**TASK DETAILS:** According to the text on the AIM Multi-Sector Fund advisory agreement, which committee's recommendation did the Board rely on in approving the continuance of the agreement?

**SUPPLIED TEXT:**
━━━━━━━━━━━━━━━━━━━━━━━━━━━━━━

AIM MULTI-SECTOR FUND

APPROVAL OF INVESTMENT ADVISORY AGREEMENT AND SUMMARY OF INDEPENDENT WRITTEN FEE
EVALUATION

The Board of Trustees of AIM Counselor Series Trust (the "Board") oversees the
management of AIM Multi-Sector Fund (the "Fund") and, as required by law,
determines annually whether to approve the continuance of the Fund's advisory
agreement with A I M Advisors, Inc. ("AIM"). Based upon the recommendation of
the Investments Committee of the Board, which is comprised solely of independent
trustees, at a meeting held on June 30,2005, the Board, including all of the
independent trustees, approved the continuance of the advisory agreement (the
"Advisory Agreement") between the Fund and AIM for another year, effective July
1,2005.

     The Board considered the factors discussed below in evaluating the fairness
and reasonableness of the Advisory Agreement at the meeting on June 30, 2005 and
as part of the Board's ongoing oversight of the Fund. In their deliberations,
the Board and the independent trustees did not identify any particular factor
that was controlling, and each trustee attributed different weights to the
various factors.

━━━━━━━━━━━━━━━━━━━━━━━━━━━━━━

**INFORMATION SUPPLIED:**
compound  space group  system  method  result  experiment
B1 HfN  -  -  LDA  electronic density of states near the Fermi level (within about 0.2 eV) 0.292 states/eV per atom; average Fermi velocity 11.30 10⁵ m/s; isotropically averaged Drude plasma energy 9.505 eV; orientation-averaged ρλ product 6.393 10⁻¹⁶ Ω m²  HfN (Fm-3m): plasma energy = 8.01 eV (film, 295 K, Drude-Lorentz fit to published optical spectra)
matlockite-type BaFBr  P4/nmm  +2.4% uniaxial strain along [110]  PBEsol  average transverse strain -0.737 %  -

━━━━━━━━━━━━━━━━━━━━━━━━━━━━━━

**EXPECTED OUTPUT:** The Investments Committee of the Board.